WORK REQUIRED
List every scale that the text on measuring earthquakes mentions by its own proper name.

START GIVEN TEXT

How are earthquakes recorded & detected?

When the Earth trembles, earthquakes spread energy in the form of seismic waves. A seismograph is the primary earthquake measuring instrument. The seismograph produces a digital graphic recording of the ground motion caused by the seismic waves. The digital recording is called a seismogram.

A network of worldwide seismographs detects and measures the strength and duration of the earthquake’s waves. The seismograph produces a digital graphic plotting of the ground motion of the event.

How is earthquake magnitude measured?

An earthquake has one magnitude unit. The magnitude does not depend on the location where the measurement is made. Since 1970, the Moment Magnitude Scale has been used because it supports earthquake detection all over the Earth.

Earthquake Measurements

To get a better idea of the strength of the shaking and damage, the Moment Magnitude Scale was developed to capture all the different seismic waves from an earthquake to worldwide seismic networks.

Earthquake intensity scales describe the severity of an earthquake’s effects on the Earth's surface, humans, and buildings at different locations in the area of the epicenter. There can be multiple intensity measurements. The Modified Mercalli Scale measures the amount of shaking at a particular location .

Earthquake Magnitude Scale

An important piece of information to keep in mind is that the magnitude scale is logarithmic. In other words, it is “comparing amplitudes of waves on a seismogram, not the strength, or energy, of the quakes,” according to USGS. This helps us understand that while the size (amplitude) differences between small and big quakes are big enough, it is the strength (energy) differences that are meaningful. Try out USGS’s “How Much Bigger…?” calculator to learn more about how to measure the magnitude of an earthquake.

The Richter Scale

From 1935 until 1970, the earthquake magnitude scale was the Richter scale, a mathematical formula invented by Caltech seismologist Charles Richter to compare quake sizes.

The Richter Scale was replaced because it worked largely for earthquakes in Southern California, and only those occurring within about 370 miles of seismometers. In addition, the scale was calculated for only one type of earthquake wave. It was replaced with the Moment Magnitude Scale, which records all the different seismic waves from an earthquake to seismographs across the world.

END GIVEN TEXT
START DATASET EXCERPTS

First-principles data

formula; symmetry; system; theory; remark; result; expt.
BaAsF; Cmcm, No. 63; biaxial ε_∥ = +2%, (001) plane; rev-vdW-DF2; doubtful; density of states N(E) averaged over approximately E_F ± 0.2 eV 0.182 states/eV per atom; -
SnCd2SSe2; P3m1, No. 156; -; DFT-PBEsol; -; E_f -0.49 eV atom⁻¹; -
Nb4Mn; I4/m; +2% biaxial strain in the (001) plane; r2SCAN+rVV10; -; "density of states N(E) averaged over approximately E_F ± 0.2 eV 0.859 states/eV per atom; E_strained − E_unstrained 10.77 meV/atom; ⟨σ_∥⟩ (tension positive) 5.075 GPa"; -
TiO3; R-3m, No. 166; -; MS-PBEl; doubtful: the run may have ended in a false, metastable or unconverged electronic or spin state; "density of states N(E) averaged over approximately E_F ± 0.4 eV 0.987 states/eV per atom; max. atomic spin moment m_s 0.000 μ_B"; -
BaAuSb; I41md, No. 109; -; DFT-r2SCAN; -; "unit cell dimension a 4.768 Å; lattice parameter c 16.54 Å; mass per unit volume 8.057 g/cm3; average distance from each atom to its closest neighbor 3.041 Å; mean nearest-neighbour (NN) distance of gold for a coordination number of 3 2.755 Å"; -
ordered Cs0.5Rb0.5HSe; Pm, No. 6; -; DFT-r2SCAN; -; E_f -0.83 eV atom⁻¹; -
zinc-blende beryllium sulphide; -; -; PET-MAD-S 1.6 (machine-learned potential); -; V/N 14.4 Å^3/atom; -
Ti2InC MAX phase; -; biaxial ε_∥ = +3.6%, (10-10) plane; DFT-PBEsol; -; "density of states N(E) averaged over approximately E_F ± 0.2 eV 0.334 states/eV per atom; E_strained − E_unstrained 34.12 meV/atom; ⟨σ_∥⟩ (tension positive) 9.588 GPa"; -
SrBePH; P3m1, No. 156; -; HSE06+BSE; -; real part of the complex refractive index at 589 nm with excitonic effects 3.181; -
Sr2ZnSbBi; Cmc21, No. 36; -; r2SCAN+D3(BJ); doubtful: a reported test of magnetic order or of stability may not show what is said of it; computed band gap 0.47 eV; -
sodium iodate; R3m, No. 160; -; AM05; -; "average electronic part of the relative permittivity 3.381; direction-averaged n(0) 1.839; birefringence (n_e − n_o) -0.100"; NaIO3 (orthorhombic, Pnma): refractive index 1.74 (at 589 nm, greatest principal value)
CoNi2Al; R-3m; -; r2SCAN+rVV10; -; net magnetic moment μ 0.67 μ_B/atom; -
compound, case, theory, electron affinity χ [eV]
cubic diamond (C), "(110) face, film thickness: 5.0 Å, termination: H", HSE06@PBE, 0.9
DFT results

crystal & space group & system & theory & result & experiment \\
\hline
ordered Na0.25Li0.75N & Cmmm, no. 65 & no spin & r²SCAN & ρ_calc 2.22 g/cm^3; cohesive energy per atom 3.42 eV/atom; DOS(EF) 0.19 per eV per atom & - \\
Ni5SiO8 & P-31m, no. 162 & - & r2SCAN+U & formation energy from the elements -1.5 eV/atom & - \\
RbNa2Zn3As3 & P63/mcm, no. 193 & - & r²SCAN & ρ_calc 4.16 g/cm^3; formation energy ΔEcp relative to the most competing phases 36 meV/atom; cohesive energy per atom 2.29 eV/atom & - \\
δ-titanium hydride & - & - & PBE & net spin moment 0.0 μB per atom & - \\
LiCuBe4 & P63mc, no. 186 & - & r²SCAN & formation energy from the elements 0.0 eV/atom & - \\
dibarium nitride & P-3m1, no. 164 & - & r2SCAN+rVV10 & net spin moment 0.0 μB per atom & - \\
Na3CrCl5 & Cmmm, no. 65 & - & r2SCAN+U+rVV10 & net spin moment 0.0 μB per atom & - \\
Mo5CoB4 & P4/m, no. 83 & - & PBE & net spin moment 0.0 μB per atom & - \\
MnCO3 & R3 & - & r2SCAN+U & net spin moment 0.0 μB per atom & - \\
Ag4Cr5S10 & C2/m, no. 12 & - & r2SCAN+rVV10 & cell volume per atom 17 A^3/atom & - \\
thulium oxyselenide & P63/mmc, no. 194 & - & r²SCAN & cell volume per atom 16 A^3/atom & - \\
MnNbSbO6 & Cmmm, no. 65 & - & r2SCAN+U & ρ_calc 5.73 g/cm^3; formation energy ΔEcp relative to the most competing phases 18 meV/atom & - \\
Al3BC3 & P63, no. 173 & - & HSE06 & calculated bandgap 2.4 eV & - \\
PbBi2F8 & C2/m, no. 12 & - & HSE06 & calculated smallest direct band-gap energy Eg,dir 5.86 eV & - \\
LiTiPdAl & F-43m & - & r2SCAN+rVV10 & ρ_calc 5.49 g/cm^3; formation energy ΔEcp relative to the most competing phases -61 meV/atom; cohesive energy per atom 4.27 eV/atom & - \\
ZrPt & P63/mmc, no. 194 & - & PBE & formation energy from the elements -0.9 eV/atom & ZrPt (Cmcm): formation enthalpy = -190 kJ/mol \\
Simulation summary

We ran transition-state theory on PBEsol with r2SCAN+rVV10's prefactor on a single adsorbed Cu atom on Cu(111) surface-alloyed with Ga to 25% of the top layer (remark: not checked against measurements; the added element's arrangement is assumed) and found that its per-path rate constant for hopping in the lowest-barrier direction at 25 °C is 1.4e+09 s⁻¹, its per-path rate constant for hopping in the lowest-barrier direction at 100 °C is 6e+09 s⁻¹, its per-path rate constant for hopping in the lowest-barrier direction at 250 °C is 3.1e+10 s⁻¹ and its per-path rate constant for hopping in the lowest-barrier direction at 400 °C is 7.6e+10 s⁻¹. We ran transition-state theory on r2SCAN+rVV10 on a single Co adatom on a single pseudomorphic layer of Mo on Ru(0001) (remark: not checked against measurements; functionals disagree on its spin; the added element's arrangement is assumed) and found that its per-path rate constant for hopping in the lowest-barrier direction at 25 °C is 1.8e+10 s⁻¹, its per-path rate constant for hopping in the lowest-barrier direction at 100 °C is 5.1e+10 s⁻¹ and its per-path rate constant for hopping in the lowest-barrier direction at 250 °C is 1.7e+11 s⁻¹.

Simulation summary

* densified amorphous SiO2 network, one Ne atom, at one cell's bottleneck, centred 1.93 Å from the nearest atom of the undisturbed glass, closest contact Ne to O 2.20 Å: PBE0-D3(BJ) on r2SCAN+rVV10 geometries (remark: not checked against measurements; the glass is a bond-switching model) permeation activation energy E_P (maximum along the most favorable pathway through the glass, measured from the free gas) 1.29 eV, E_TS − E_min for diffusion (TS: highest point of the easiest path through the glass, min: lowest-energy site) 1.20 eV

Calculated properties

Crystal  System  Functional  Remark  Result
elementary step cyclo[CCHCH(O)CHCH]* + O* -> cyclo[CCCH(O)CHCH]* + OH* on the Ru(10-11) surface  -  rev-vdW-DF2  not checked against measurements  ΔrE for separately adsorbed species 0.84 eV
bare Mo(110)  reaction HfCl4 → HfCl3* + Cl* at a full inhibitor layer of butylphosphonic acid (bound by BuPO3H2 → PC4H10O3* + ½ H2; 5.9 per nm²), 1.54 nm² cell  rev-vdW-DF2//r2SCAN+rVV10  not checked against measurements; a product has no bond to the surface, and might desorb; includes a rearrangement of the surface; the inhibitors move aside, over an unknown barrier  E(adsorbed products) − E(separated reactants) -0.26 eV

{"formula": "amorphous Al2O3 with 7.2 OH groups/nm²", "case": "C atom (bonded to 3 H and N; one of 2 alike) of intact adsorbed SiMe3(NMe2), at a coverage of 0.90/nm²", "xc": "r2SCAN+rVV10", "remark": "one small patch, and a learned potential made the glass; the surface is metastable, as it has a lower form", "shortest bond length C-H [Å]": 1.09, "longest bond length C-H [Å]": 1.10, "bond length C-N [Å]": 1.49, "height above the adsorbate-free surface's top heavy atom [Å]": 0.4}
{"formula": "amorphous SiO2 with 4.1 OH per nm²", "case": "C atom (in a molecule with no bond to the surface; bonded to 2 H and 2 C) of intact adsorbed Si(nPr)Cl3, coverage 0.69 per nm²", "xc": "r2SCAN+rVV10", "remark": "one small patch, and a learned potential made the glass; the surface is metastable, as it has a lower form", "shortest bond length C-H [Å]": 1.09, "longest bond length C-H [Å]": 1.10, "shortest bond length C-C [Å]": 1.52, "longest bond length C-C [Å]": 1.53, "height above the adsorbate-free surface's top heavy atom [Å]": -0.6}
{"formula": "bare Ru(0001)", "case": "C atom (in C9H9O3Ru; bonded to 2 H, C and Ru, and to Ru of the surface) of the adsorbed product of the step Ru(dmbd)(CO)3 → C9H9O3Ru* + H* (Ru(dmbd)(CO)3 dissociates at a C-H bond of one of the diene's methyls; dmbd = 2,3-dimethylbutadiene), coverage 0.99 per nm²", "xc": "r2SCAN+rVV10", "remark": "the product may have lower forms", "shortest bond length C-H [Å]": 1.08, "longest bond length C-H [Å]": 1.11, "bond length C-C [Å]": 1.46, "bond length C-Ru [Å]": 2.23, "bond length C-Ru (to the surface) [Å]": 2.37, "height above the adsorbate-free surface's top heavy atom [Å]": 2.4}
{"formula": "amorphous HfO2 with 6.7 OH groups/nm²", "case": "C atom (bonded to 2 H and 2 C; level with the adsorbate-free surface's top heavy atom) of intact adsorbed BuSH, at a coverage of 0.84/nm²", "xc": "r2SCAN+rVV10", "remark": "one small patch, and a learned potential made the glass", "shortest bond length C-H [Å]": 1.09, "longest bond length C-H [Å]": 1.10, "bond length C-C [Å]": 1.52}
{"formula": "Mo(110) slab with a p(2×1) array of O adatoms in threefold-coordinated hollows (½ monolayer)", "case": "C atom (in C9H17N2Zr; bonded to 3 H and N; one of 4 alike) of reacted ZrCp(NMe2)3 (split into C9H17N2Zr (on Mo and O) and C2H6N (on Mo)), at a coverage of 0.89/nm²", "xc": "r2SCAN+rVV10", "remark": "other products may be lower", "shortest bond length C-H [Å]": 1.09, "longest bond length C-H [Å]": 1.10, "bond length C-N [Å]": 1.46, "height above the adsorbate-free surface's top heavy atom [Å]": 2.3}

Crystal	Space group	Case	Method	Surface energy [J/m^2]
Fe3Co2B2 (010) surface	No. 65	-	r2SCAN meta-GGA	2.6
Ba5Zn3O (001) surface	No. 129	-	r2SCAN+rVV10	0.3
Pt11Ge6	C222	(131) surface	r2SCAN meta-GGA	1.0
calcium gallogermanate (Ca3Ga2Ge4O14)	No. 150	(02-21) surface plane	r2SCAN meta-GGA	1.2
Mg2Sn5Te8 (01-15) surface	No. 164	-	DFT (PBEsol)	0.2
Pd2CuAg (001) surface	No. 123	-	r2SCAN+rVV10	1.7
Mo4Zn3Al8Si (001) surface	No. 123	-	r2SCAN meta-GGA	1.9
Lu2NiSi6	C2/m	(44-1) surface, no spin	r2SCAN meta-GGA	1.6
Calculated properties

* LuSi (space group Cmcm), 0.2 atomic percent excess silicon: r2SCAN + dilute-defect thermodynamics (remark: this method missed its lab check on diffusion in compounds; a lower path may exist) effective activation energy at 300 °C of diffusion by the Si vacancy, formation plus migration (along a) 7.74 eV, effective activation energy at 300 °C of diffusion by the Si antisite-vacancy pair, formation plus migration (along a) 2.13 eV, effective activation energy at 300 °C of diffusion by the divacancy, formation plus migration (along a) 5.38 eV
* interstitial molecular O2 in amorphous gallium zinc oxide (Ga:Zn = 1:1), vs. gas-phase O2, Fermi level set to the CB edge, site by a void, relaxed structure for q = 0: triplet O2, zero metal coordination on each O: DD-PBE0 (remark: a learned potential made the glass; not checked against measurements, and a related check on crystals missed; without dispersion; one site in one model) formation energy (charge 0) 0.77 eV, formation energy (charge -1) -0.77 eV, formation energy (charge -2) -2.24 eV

END DATASET EXCERPTS
START DATASET EXCERPTS

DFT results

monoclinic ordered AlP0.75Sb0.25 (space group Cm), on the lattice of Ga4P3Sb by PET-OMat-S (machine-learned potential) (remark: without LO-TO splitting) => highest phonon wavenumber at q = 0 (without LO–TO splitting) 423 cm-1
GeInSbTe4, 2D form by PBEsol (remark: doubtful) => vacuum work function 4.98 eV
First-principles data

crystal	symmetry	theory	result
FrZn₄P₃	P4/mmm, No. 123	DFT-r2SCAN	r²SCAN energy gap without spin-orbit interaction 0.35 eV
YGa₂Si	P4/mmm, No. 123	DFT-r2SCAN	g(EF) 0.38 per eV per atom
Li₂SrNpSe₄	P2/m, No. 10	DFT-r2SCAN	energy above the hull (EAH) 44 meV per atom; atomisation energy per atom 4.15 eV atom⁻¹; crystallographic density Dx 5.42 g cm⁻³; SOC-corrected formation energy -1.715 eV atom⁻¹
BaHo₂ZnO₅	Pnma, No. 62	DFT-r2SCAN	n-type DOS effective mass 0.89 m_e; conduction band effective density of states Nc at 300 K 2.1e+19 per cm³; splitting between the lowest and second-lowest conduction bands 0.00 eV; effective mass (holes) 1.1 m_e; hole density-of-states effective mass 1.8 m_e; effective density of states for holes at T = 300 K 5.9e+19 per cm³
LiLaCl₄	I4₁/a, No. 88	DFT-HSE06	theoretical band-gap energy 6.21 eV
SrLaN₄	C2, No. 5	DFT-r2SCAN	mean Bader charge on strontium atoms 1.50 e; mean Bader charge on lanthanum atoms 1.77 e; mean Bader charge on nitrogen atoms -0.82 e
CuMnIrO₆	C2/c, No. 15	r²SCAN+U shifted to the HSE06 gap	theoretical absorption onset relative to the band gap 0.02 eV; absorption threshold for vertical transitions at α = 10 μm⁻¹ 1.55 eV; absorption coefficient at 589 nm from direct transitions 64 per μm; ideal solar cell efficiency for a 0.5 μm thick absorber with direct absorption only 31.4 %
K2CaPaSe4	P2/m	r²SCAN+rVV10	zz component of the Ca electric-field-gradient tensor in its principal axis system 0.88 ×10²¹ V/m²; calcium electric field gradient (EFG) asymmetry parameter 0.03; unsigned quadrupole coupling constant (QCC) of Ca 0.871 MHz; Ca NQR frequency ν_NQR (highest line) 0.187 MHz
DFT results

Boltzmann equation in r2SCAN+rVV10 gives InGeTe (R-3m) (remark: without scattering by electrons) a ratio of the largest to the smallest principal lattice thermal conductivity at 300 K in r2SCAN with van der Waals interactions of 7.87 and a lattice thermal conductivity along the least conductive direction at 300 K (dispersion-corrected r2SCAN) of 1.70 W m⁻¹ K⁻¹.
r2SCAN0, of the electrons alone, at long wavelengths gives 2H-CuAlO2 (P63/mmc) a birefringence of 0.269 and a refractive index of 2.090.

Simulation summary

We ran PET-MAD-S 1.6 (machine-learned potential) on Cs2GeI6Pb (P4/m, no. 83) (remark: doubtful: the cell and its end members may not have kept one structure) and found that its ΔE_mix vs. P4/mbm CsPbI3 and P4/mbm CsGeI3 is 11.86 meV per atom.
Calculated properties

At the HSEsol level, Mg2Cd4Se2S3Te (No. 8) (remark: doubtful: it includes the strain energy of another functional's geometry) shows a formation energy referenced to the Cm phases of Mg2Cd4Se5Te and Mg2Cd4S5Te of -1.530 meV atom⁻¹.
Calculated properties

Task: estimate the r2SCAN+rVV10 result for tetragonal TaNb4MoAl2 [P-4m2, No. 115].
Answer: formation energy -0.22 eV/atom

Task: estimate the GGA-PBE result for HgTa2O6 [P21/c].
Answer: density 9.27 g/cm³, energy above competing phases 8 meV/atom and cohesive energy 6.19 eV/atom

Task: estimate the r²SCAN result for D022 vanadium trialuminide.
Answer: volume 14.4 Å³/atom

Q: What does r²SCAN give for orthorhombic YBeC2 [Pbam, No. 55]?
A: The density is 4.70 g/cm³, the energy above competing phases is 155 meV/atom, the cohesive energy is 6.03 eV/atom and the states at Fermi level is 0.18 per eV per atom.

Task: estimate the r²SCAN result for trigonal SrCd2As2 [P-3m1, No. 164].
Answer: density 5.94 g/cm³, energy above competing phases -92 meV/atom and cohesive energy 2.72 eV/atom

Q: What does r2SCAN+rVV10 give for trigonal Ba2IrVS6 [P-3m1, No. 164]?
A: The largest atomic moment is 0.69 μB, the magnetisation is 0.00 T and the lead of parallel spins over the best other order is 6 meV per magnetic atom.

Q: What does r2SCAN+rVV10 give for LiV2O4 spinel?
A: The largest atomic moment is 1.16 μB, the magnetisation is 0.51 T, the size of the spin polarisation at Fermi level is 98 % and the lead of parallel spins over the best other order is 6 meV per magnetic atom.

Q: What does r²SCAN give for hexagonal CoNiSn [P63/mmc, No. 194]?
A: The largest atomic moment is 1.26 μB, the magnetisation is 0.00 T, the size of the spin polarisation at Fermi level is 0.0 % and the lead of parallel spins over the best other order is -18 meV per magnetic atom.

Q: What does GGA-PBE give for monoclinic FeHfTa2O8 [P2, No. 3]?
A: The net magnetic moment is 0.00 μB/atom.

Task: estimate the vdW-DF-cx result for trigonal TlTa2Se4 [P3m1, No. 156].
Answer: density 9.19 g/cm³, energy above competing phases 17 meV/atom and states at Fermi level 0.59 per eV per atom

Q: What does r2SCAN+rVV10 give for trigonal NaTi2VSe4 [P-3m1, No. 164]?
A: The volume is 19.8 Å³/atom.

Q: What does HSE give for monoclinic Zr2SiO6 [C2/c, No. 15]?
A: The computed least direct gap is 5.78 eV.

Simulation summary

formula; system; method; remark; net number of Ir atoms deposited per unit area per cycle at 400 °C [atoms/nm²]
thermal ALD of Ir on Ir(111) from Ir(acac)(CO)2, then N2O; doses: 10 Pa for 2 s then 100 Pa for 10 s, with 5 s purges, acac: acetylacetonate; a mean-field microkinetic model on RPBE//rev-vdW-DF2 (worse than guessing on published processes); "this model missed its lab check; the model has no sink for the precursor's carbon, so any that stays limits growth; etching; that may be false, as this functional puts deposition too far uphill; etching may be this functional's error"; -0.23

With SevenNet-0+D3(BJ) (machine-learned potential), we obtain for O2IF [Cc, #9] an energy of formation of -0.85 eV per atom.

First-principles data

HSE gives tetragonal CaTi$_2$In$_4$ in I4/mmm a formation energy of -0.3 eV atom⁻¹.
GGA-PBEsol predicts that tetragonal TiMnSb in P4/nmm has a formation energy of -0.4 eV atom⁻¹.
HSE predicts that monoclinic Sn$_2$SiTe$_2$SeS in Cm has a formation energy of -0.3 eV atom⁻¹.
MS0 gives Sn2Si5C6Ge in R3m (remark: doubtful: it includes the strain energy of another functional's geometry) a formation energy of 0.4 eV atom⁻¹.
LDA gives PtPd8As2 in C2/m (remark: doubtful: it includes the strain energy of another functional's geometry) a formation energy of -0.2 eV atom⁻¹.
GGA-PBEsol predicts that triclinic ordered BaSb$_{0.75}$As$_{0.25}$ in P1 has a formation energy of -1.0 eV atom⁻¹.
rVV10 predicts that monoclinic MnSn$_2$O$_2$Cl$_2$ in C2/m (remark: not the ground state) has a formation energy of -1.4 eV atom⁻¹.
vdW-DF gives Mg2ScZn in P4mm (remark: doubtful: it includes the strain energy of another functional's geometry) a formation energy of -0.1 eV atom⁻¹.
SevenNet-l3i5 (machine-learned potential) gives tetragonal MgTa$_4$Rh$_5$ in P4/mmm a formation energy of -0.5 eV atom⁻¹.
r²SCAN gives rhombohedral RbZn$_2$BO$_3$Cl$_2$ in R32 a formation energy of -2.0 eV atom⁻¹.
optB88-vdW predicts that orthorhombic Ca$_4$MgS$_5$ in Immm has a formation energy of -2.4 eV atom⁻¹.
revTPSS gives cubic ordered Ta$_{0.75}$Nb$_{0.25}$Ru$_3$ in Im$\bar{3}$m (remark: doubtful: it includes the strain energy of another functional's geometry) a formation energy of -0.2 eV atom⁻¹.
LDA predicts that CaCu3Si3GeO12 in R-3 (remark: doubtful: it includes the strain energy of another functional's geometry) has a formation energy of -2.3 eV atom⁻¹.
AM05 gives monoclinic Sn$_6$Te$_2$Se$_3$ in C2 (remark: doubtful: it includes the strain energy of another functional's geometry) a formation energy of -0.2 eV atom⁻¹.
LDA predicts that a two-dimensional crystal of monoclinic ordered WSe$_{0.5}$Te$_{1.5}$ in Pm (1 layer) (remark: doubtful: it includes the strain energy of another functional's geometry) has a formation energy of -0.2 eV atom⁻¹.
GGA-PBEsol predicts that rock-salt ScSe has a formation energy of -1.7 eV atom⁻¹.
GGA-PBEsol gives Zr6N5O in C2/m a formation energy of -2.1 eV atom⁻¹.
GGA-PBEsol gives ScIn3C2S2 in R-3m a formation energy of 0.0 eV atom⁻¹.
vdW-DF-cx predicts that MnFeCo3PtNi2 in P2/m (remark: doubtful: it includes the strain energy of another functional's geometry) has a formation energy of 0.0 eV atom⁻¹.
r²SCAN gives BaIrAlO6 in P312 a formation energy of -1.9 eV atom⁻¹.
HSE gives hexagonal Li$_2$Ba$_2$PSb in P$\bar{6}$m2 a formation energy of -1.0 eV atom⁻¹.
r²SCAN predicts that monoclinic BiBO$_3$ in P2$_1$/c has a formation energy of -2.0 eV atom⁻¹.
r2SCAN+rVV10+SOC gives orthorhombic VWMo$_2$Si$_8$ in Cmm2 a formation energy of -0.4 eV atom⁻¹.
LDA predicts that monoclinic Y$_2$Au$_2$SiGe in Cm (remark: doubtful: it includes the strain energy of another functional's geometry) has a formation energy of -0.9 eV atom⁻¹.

END DATASET EXCERPTS
START DATASET EXCERPTS

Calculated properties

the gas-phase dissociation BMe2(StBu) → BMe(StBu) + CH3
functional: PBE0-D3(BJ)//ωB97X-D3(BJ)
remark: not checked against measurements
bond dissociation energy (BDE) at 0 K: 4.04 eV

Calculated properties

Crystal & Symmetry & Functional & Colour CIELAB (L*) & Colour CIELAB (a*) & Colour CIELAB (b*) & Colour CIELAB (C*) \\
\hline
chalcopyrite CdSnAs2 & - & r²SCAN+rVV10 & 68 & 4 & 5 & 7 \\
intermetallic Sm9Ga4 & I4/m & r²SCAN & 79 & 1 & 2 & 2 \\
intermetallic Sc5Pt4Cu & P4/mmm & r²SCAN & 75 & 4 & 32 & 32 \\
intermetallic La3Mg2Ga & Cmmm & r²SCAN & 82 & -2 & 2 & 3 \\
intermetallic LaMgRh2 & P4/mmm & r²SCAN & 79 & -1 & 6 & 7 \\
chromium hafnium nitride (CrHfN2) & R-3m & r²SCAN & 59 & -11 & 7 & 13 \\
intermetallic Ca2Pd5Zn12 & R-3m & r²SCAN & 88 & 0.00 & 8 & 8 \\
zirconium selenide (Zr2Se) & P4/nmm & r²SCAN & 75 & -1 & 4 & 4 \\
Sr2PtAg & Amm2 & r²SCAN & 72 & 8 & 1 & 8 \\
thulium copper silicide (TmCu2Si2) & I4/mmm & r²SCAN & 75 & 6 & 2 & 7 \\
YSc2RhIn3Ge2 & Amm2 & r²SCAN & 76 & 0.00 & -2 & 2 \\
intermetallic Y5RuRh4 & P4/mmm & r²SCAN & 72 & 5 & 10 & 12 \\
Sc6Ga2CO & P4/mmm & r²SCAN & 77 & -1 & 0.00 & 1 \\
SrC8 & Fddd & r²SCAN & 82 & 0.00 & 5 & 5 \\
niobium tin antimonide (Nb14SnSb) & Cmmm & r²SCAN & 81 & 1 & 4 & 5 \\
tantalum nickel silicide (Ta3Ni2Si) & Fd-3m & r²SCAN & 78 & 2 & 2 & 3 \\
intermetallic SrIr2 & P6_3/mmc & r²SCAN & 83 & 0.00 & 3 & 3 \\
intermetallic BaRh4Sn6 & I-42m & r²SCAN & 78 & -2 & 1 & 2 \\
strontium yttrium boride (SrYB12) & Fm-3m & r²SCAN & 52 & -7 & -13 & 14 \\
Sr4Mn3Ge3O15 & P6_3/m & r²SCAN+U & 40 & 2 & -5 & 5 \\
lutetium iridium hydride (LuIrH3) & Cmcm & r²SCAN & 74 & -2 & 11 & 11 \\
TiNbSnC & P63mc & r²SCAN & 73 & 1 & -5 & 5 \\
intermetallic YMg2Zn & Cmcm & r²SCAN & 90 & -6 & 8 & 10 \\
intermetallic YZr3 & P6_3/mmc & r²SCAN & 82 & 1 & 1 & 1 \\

END DATASET EXCERPTS

RESULT FOR THIS EXERCISE
- Moment Magnitude Scale
- Modified Mercalli Scale
- Richter Scale